In one to three sentences, explain why the excerpt on (meth)acrylic acid esters prefers compounds such as benzyl (meth)acrylate as the aromatic group-containing ester.

### Document extract
----------

Examples of the (meth)acrylic acid ester include an aromatic group-containing (meth)acrylic acid ester and a (meth)acrylic acid ester having a hydrocarbon group derived from an aliphatic alcohol.
The aromatic group-containing (meth)acrylic acid ester is preferably phenyl (meth)acrylate, benzyl (meth)acrylate, phenoxyethyl (meth)acrylate, and the like, and more preferably benzyl (meth)acrylate, from the standpoint of the enhancement of the dispersion stability of the metallic fine particles, resulting in the enhancement of the storage stability and the open time capability of the ink, the standpoint of the enhancement of the flexural resistance, and the standpoint of the reduction of the volume resistivity.
The (meth)acrylic acid ester having a hydrocarbon group derived from an aliphatic alcohol is preferably a compound having a hydrocarbon group derived from an aliphatic alcohol having 1 or more and 22 or less carbon atoms from the standpoint of the enhancement of the dispersion stability of the metallic fine particles, resulting in the enhancement of the storage stability and the open time capability of the ink, the standpoint of the enhancement of the flexural resistance, and the standpoint of the reduction of the volume resistivity. Examples thereof include a (meth)acrylate having a linear alkyl group, such as methyl (meth)acrylate, ethyl (meth)acrylate, propyl (meth)acrylate, butyl (meth)acrylate, pentyl (meth)acrylate, octyl (meth)acrylate, decyl (meth)acrylate, dodecyl (meth)acrylate, and stearyl (meth)acrylate; a (meth)acrylate having a branched alkyl group, such as isopropyl (meth)acrylate, isobutyl (meth)acrylate, tert-butyl (meth)acrylate, isopentyl (meth)acrylate, isooctyl (meth)acrylate, isodecyl (meth)acrylate, isododecyl (meth)acrylate, isostearyl (meth)acrylate, and 2-ethylhexyl (meth)acrylate; and a (meth)acrylate having an alicyclic alkyl group, such as cyclohexyl (meth)acrylate. Among these, the (meth)acrylate ester having a hydrocarbon group derived from an aliphatic alcohol is more preferably a compound having an alkyl group having 6 or more and 10 or less carbon atoms.

----------

### Data for analysis
With optB88-vdW, we obtain for ordered Sr1.5Ca0.5Zn(110) in No. 123 (8.2 Å thick) a specific surface energy of 0.80 J/m².
With DFT (r2SCAN), we obtain for Rh2O3(II)-type Ga2O3(100) (3.7 Å thick) a specific surface energy of 1.43 J/m².
With PET-OMAD-S (machine-learned potential), we obtain for a (010)-oriented surface of scandium niobium phosphide ScNbP in No. 62 (7.1 Å thick) a specific surface energy of 2.09 J/m².
With DFT (r2SCAN), we obtain for the (11-20) surface of UCu2P2 in P-3m1 (3.8 Å film) (remark: doubtful: it includes the strain energy of another functional's geometry) a specific surface energy of 1.18 J/m².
formula & case & theory & remark & Bader charge on Zn [e] & combined Bader charge of the ligands [e] & Δz(Zn), outward positive [Å] & shortest Zn–surface bond length [Å] & N_b(Zn–surface), remaining \\
\hline
bare wurtzite ZnO(10-10) & top Zn atom (originally bonded to 3 O) carrying 2 Cl and 1 DME (the surface has 2 H on its O atoms; DME = 1,2-dimethoxyethane), 1.34 nm² cell & r²SCAN+rVV10 & a state may be metastable & 1.28 & -1.25 & 1.76 & 2.01 & 2 \\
First-principles data

PBEsol run on ordered Sn0.5Si0.5O2(100) (space group #113), film 11.3 angstroms in thickness finished: ionization potential = 7.5 eV
r2SCAN+D3(BJ) run on LiBeAs (space group P4/nmm), (100) surface, 11.3 Å film finished: ionization potential = 4.4 eV
RPBE run on TiSc2SiO7(010) (space group #8), film 8.8 angstroms in thickness finished: ionization potential = 6.1 eV
PBE run on Sc2Sb2Se3Te3, 2D sheet (remark: doubtful) finished: ionization potential = 5.3 eV
PBEsol run on PtHfS4 (space group #10), 2D sheet, 1-layer-thick film finished: ionization potential = 6.0 eV
r²SCAN run on HfZrO4, (010) film, about 10 Å thick (on the ordered crystal's own axes), with Se for the outermost O finished: ionization potential = 6.8 eV
PBE+D2 run on alpha-ZrNBr, 2D sheet, 1-layer-thick film finished: ionization potential = 6.4 eV
vdW-DF-cx run on skippenite (Bi2Se2Te), 2D sheet, thickness of 3 layers finished: ionization potential = 5.7 eV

----------

### Output of the task
These compounds are preferred because they enhance the dispersion stability of the metallic fine particles, which results in better storage stability and open time capability of the ink. They are also preferred from the standpoints of enhancing the flexural resistance and reducing the volume resistivity.